Ear to the


“I need to get to church, God damn it!”

- A Bayfield man after

attempting to run the Mill Street closure for last Sunday’s Squawker Classic bike race

‘Indiana Jeans’

A Durangoan scored some pretty precious ink last week. Brit Eaton, owner of Carpe Diem and a local yard sale/flea market regular, landed a story in the March 9 edition of the New York Times. The title of the story was “Indians Jeans.”

The tale opened by saying that “heritage” and “authenticity” are dominating current fashion trends, and Eaton is the “closest thing we’ve got to a fashion archaeologist.”

“He’s the first domino in a chain that eventually tumbles into department stores,” the story stated. “The discarded, often filthy garments and fabric swatches that he deals in not only hold the secrets to the shapes, dyes, weaves and details of the styles of tomorrow, they also represent a forgotten time and place.”

Carpe Denim, Eaton’s College Avenue store, specializes in “pre-20th-century denim,” and his clients include some of the biggest names in the fashion industry as well as Hollywood icons.

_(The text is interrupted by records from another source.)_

{"formula": "RbLuHfO4", "sg": "P2/m", "xc": "HSEsol", "calculated E_g^dir [eV]": 5.21, "crystal density [g cm⁻³]": 8.66}
{"formula": "CaAlSiH", "sg": "P3m1", "xc": "r2SCAN+rVV10", "crystal density [g cm⁻³]": 2.31, "cohesion energy [eV per atom]": 3.76}
{"formula": "CsMn4AsSe3", "sg": "Amm2", "xc": "DFT-HSE06", "calculated E_gap [eV]": 2.5}
{"formula": "SrSn(PO4)2", "sg": "C2/c", "xc": "DFT-HSE06", "formation energy [eV per atom]": -2.5}
{"formula": "La5MgPdSi3", "sg": "Imm2", "case": "spin-restricted", "xc": "DFT-r2SCAN", "crystal density [g cm⁻³]": 5.60, "cohesion energy [eV per atom]": 4.62, "N(E_F) [per eV per atom]": 0.683}
{"formula": "CaGdMg2Au4", "sg": "P4/mmm", "xc": "DFT-r2SCAN", "V/N [Å3/atom]": 21}
{"formula": "BaAg2Ge2", "sg": "I4/mmm", "xc": "DFT-r2SCAN", "G [GPa]": 35, "Young's modulus of elasticity [GPa]": 89}
{"formula": "LiCrGeO4", "sg": "Pnma", "xc": "r2SCAN+U", "V/N [Å3/atom]": 10}
{"formula": "Co3Fe2GeO8", "sg": "R3m", "xc": "r2SCAN+U", "net magnetic moment μ [Bohr magnetons per atom]": 0.6}
{"formula": "1T-MnO2", "sg": "P-3m1", "xc": "r2SCAN+U", "formation energy [eV per atom]": -1.8, "observed": "MnO2 (β, P42/mnm): formation enthalpy -520 kJ/mol, or -1.796 eV/atom (298.15 K)"}
{"formula": "Hg2FeWO6", "sg": "P1", "xc": "r2SCAN+U", "crystal density [g cm⁻³]": 8.05, "energy relative to competing phases [meV atom⁻¹]": 74}
{"formula": "potassium auride (KAu)", "sg": "Fm-3m", "xc": "DFT-PBE", "crystal density [g cm⁻³]": 4.92, "energy relative to competing phases [meV atom⁻¹]": 44, "cohesion energy [eV per atom]": 2.21}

First-principles data

1. N2 interstitial in amorphous In-Ga oxide with a cation ratio of In:Ga = 1:1, at a site beside a void where it rests at charge 0 as an N2 molecule, with N bonded to In at 2.60 Å, and N bonded to Ga at 2.28 Å, Fermi level at the conduction band minimum, against N2 gas: r2SCAN meta-GGA (remark: a learned potential made the glass; not checked against measurements; without dispersion; one site in one model) formation energy (charge 0) 0.49 eV
2. dissociative ionization of gaseous TaCl5(OH2) to TaCl5⁺ + H2O + 2e⁻ by electron impact: ωB97M-V//ωB97X-D3(BJ) (remark: not checked against measurements) thermochemical threshold energy at 0 K 11.04 eV
3. freestanding HfO2 membrane with (101) faces and 8 cation layers, derived from the polar oIII polymorph (Pca2_1), bulk P along [001], H2O surface density of 4 per 36 Å² on each of the two faces: one-shot HSE06 on r2SCAN+rVV10 orbitals and geometries (remark: not checked against measurements; includes the effect of the field from its faces' net charge; it may have no barrier to the lower form; only metastable) excess energy per surface area (mean of both faces, relative to the crystal and free H2O at 0 K) -0.180 J/m², energy relative to the bulk monoclinic (P21/c) phase and free H2O at 0 K 20.6 meV per cation
4. bare W(110), reaction [CHO2]* + HfCp(NMe2)3 → NMe2* + [CHO2]Hf(C5H5)(NMe2)2* (HfCp(NMe2)3 = (cyclopentadienyl)tris(dimethylamido)hafnium) at a full inhibitor layer of HCOOH (bound by HCOOH → CHO2* + ½ H2; 7.4 per nm²), 1.48 nm² cell, gas at 10 Pa: transition-state theory on optB88-vdW//r2SCAN+rVV10 (remark: not checked against measurements; from a constrained structure, not a true saddle; with estimated vibrations) log10 of the rate constant of the reaction from the adsorbed state in s⁻¹ (250 °C) -36.5
5. reaction Ru(EtCp)2* → Ru(cyclo[C(CHCH3)CHCHCHCH])(EtCp)* + H* on Ru(0001) precovered with 0.6 (EtCp) per nm², 1.59 nm² of surface per periodic cell: rev-vdW-DF2 (remark: this method missed its lab check on clean surfaces' barriers; any barrier to entering the layer is left out) energy of the transition state relative to the gas-phase reactant -0.79 eV
6. gaseous NiCl2(AsH3), name: (arsine)dichloronickel: ωB97M-V//ωB97X-D3(BJ) (remark: not checked against measurements; spin-contaminated) vertical ionization energy 9.82 eV
7. splitting of Si(OH)3-Cl at the Si-Cl bond by F⁻ under aqueous conditions, associative pathway, 3 additional explicit waters, etchant concentration 1 mol/L: r2SCAN-D4/SMD//B3LYP-D4 (remark: this method missed its lab check) Gibbs energy of the reactant complex relative to the separated reactants (25 °C) -4.1 kJ/mol, Gibbs energy of the first transition state relative to the separated reactants (Si-F forms, 25 °C) 20.3 kJ/mol, Gibbs energy of the intermediate relative to the separated reactants (adduct, 25 °C) -9.6 kJ/mol, Gibbs energy of the second transition state relative to the separated reactants (Si-Cl breaks, 25 °C) -6.8 kJ/mol, Gibbs energy of the product complex relative to the separated reactants (25 °C) -81.1 kJ/mol
8. amorphous In-Ga oxide (In:Ga = 1:2), O atom (bonded to 1 In and 3 Ga; 3.04 Å from the defect) at an O vacancy holding one H (charge -1; as H on metal; the missing O was bonded to 1 In and 3 Ga; nearest metals In at 2.0 Å, Ga at 2.1 Å, Ga at 2.2 Å, Ga at 2.4 Å and Ga at 3.2 Å): HSE06 on r2SCAN geometries (remark: such values missed their lab check; a learned potential made the glass; metals trap two of the electrons, and in HSE06 such forms are almost never as stable as charge +1; the sign means little, as η is near 1) quadrupole coupling C_Q of ¹⁷O -1.90 MHz
9. gaseous Ti(OMe), name: methoxotitanium: B2GP-PLYP-D3(BJ)//ωB97X-D3(BJ) (remark: not checked against measurements; a ground state's spin is unsure) vertical ionization energy 6.16 eV, adiabatic ionization energy 5.98 eV, vertical electron affinity 0.62 eV, adiabatic electron affinity 0.71 eV
10. bare amorphous Al2O3 substrate, surface Al atom (bonded to 3 O, and to Cl of the adsorbate; 0.2 Å below the adsorbate-free surface's top heavy atom) beside intact adsorbed HfCl4, 0.90 nm⁻² coverage: r2SCAN+rVV10 (remark: one small patch, and a learned potential made the glass; at best metastable, as a reacted form is lower) shortest bond length Al-O 1.68 Å, longest bond length Al-O 1.78 Å, bond length Al-Cl (to the adsorbate) 2.25 Å
11. bare ruthenium(0001) versus amorphous SiO2, OH coverage 4.1 nm⁻², initial uptake of (ethylcyclopentadienyl)(pyrrolyl)ruthenium with no inhibitor, 10 Pa precursor partial pressure: transition-state theory on rev-vdW-DF2//r2SCAN+rVV10 (no better than guessing on published processes) (remark: this method missed its lab check on sticking probabilities; first steps on ideal surfaces, not a film's selectivity; one patch of a glass that a learned potential made; the slab has a lower form; this approach missed its lab check on selectivity; uptake on Ru(0001) may be too high; uptake on SiO2 is rough) log10 of the uptake rate on Ru(0001) over that on SiO2 (250 °C) 5.6, log10 of the uptake rate on Ru(0001) over that on SiO2 (350 °C) 4.8
12. NiSi2(331) slab, CaF2 type, unreconstructed, vicinal of (111), intact Si-Ni-Si terrace layer, lowest-energy edge (PBEsol, midpoint μ), min. CN = 6 at Ni, stoichiometric: RPBE on rescaled PBEsol geometries (remark: not checked against measurements) surface energy 0.99 J/m2
13. substitutional P on Si sites at the (114)[1-10] symmetric tilt grain boundary of C11b-MoSi2, Si substitutional site, 2.0 Å off the boundary plane, 1 solute/0.81 nm²: r2SCAN meta-GGA (remark: not checked against measurements) segregation energy from a substitutional site in bulk MoSi2 (negative if bound) -0.44 eV
14. the aqueous cleavage of the Si-O bond of Si(OSiH3)3-OH (a cluster model of SiO2) by F⁻ with NH4⁺, 3 further explicit waters, etchant at 1 mol/L, its parts already together, associative path: ωB97M-V/SMD//B3LYP-D4 (remark: this method missed its lab check) electronic energy of the reactant complex relative to the separated reactants -49.9 kJ/mol, electronic energy of the first transition state relative to the separated reactants (Si-F forms) -35.6 kJ/mol, electronic energy of the first intermediate relative to the separated reactants (adduct) -56.6 kJ/mol, electronic energy of the second intermediate relative to the separated reactants (adduct) -15.6 kJ/mol, electronic energy of the third transition state relative to the separated reactants (Si-O breaks) -1.9 kJ/mol, electronic energy of the product complex relative to the separated reactants -55.8 kJ/mol
15. AlH3 adspecies on the Al termination of Al3Ti(110): r2SCAN+rVV10//rev-vdW-DF2 (remark: the same calculation in rev-vdW-DF2 missed its lab check) adsorption energy (negative if bound) -2.20 eV, formation energy (against Al(s) and H2(g)) -0.66 eV
16. gaseous V(NMe2)4: PBE0-D3(BJ) V-N distance (centre to ligand) 1.858 Å, intrinsic atomic orbital charge on the central V 1.29 e, Bader charge on the central V 1.95 e
17. low-density amorphous structure of InGaZnO4 at 5.53 grams per cubic centimetre, In atom (bonded to 5 O at 2.03 to 2.15 Å), pristine, quenched model 5: r2SCAN meta-GGA (remark: such values missed their lab check, which had only other elements; a learned potential made the glass) quadrupole coupling C_Q of ¹¹⁵In 325 MHz, field-gradient asymmetry η 0.62
18. amorphous In-Ga-Zn oxide (In:Ga:Zn = 5:1:3), O atom (of a hydroxyl; neighbours Ga at 1.92 Å (which has 4 O), Zn at 2.04 Å (4 O), In at 2.47 Å (6 O); H at 1.002 Å; 1.0 Å from the defect) at interstitial H (charge +1; as a hydroxyl; nearest metals Zn at 2.2 Å, Ga at 2.4 Å, In at 2.5 Å, In at 2.8 Å and In at 2.9 Å): LAK ΔSCF on r2SCAN geometries (remark: a learned potential made the glass; without the cell's charged background, about 0.2 eV higher per unit of positive charge) core-level O 1s binding-energy shift (relative to its element's mean in the defect-free film) 1.58 eV
19. Si self-diffusion along the Σ5 (310)[001] symmetric tilt grain boundary in diamond-cubic Si, charge 0: DD-PBE0 (remark: not checked against measurements; not relaxed in its magnetic state) formation energy of the Si vacancy 2.24 eV
20. gas-phase oxidative addition Ir(C2H4)Cp + CH3OH → IrH(C2H4)(CH3O)Cp: transition-state theory with Eckart tunneling on ωB97M-V//ωB97X-D3(BJ) (remark: this method missed its lab check on rates; overstated, as the saddle lies below the reactants; may be far slower at low pressure) log10 of the reaction probability per collision (100 °C, high-pressure limit) -5.1, log10 of the reaction probability per collision (200 °C, high-pressure limit) -5.2, log10 of the reaction probability per collision (300 °C, high-pressure limit) -5.2, log10 of the reaction probability per collision (400 °C, high-pressure limit) -5.3
21. Cu (space group Fm-3m), B-N pair (interstitial B and interstitial N), 108-site supercell, 1.44 Å apart, sharing 2 host neighbours, B beside 6 Cu, N beside 6 Cu: PBEsol on rescaled r2SCAN geometries (remark: not checked against measurements; the lone B has another site of nearly the same energy) binding energy (positive if they attract) 0.268 eV
22. In-Ga-Zn oxide (amorphous, 2:1:1 metal atomic ratio), O atom (bonded to 1 In, 1 Ga and 1 Zn at 1.82 to 2.10 Å), pristine, quenched model 5: HSE06 on r2SCAN geometries (remark: such values missed their lab check; a learned potential made the glass) quadrupole coupling C_Q of ¹⁷O 3.87 MHz
23. a Si dangling bond (backed by three N) with As in place of the Si near the interface of SiO2 on Si3N4, 2.0 Å into the amorphous Si3N4 from interface 1: HSE06 hybrid DFT (remark: one site in one model; one charge is only metastable; the glass itself may hold the carrier; this method missed its lab check) transition level above valence band of amorphous Si3N4 (0/-1) 4.61 eV
24. polar Pca2₁ HfO2 with cation-site fractions of 6.25% Ca and 6.25% Mo, zero stress, one Hf28Ca2Mo2O64 special quasirandom structure (SQS): HSE06 hybrid DFT (remark: not checked against measurements) lattice constant a 5.263 Å, lattice constant b 5.044 Å, lattice constant c 5.075 Å
25. gaseous RuH2(CO)4, name: tetracarbonyldihydridoruthenium: ωB97X-D3(BJ) Hirshfeld charge on the Ru atom 0.19 e, Hirshfeld charge on each H atom -0.08 e, least positive Hirshfeld charge on one carbonyl ligand -0.02 e, most positive Hirshfeld charge on one carbonyl ligand 0.00 e
26. solution-phase equilibrium CHN4⁻ + [Zn(H2O)6]²⁺ ⇌ [Zn(CHN4)(H2O)5]⁺ + H2O (solvent: water), ligand, in any protonation state: tetrazolate: ωB97M-V/C-PCM//B3LYP-D4 with no outer waters (remark: the same calculation in ωB97M-V/SMD missed its lab check) log10 of the binding constant at 25 °C 6.8
27. fragmentation of adsorbed Al(C2H5)3F into Al(C2H5)2F and C2H5 adspecies on Al-terminated Al3Ta(110): harmonic transition-state theory on RPBE//rev-vdW-DF2 log10 of the forward rate constant in s⁻¹ (200 °C) 7.6, log10 of the forward rate constant in s⁻¹ (300 °C) 8.6, log10 of the forward rate constant in s⁻¹ (400 °C) 9.3, log10 of the backward rate constant in s⁻¹ (300 °C, per site at unit coverages) 6.8
28. aqueous [Si(C2O4)2(OH)2]²⁻, octahedral, singlet, ligand bound by 4 carboxyl O; ligand, in any protonation state: oxalate: ωB97M-V/SMD//B3LYP-D4 with 12 explicit outer waters total intrinsic atomic orbital charge on the outer waters -0.42 e
29. Ti (space group P6_3/mmc, hexagonal), close-packed ledges of alternating A and B character on the (0001) surface plane, non-reconstructed (01-14) vicinal with single-height steps separating terraces of width 5.0 Å, per-step average over the alternating pair: DFT (PBEsol) (remark: the same calculation in r2SCAN+rVV10 missed its lab check) step formation energy per period 273 meV, step formation energy per length 94.0 meV/Å
30. TaSi2 (space group P6_222, hexagonal), Cu dissolved, rich limits from the elemental reference phases or the onset of spontaneous vacancy formation, neglecting secondary compound phases: PBEsol on r2SCAN geometries (remark: the same calculation in r2SCAN missed its lab check; this route is in doubt) equilibrium activation energy of diffusion by Ta vacancies, from its most stable site (Ta-rich) 11.61 eV, equilibrium activation energy of diffusion by Ta vacancies, from its most stable site (Si-rich) 7.25 eV
31. tetragonal rutile SnO2, Zn dopant on a Sn site (Zn_Sn), charge state -2: r2SCAN meta-GGA displacement of Zn from the lattice site 0.00 Å
32. Cu at the coincidence interface of Mo(110) with Ti-terminated TiN(111), one solute atom per 0.98 nm², matched at 14:13 surface cells, rotated by 0.8°, TiN strained by 0.2% and -2.7%: RPBE (remark: not checked against measurements; an idealized interface, with no sites tried inside the TiN) segregation energy from a substitutional site in bulk Mo (negative if bound) (most stable site) -0.35 eV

“Eaton, 38, is the best in his field, and not just because he has a great eye for combing flea markets,” the story continues. “Equipped with old maps of ghost towns and abandoned mining camps, he has hit the road in search of denim 10 days of every month for the last 10 years. Since a great score can fetch more than $10,000, he’s pretty sanguine when he comes up empty.”

Following his “pirate nature,” Eaton and the author go hunting for priceless pants in Billings, Mont. Along the way, he explains, “Denim is like a canvas that paints itself through time. A 1950s jean bought secondhand will outlast a 2007 jean.”

The world’s greatest ...

Speaking of limelight, a Durango institution landed some technicolor and a lofty title this week. On March 17-19, the Rocky Mountain Institute of Healing Arts was featured on the television show, “The World’s Greatest … ,” as the world’s greatest massage school.

“We were impressed by the school’s holistic approach,” said Rob Ash, the show’s assistant producer. “They are dedicated to rigorous academics yet also focus on personal growth and creativity.”

Filming was done last September and the show aired last week on ION channel. The program features an interview with Rebecca Mauldin, director of the school, classroom action shots and views of Durango.

The Rocky Mountain Institute of Healing Arts started in Dolores in 2001 and has operated in Durango since 2002.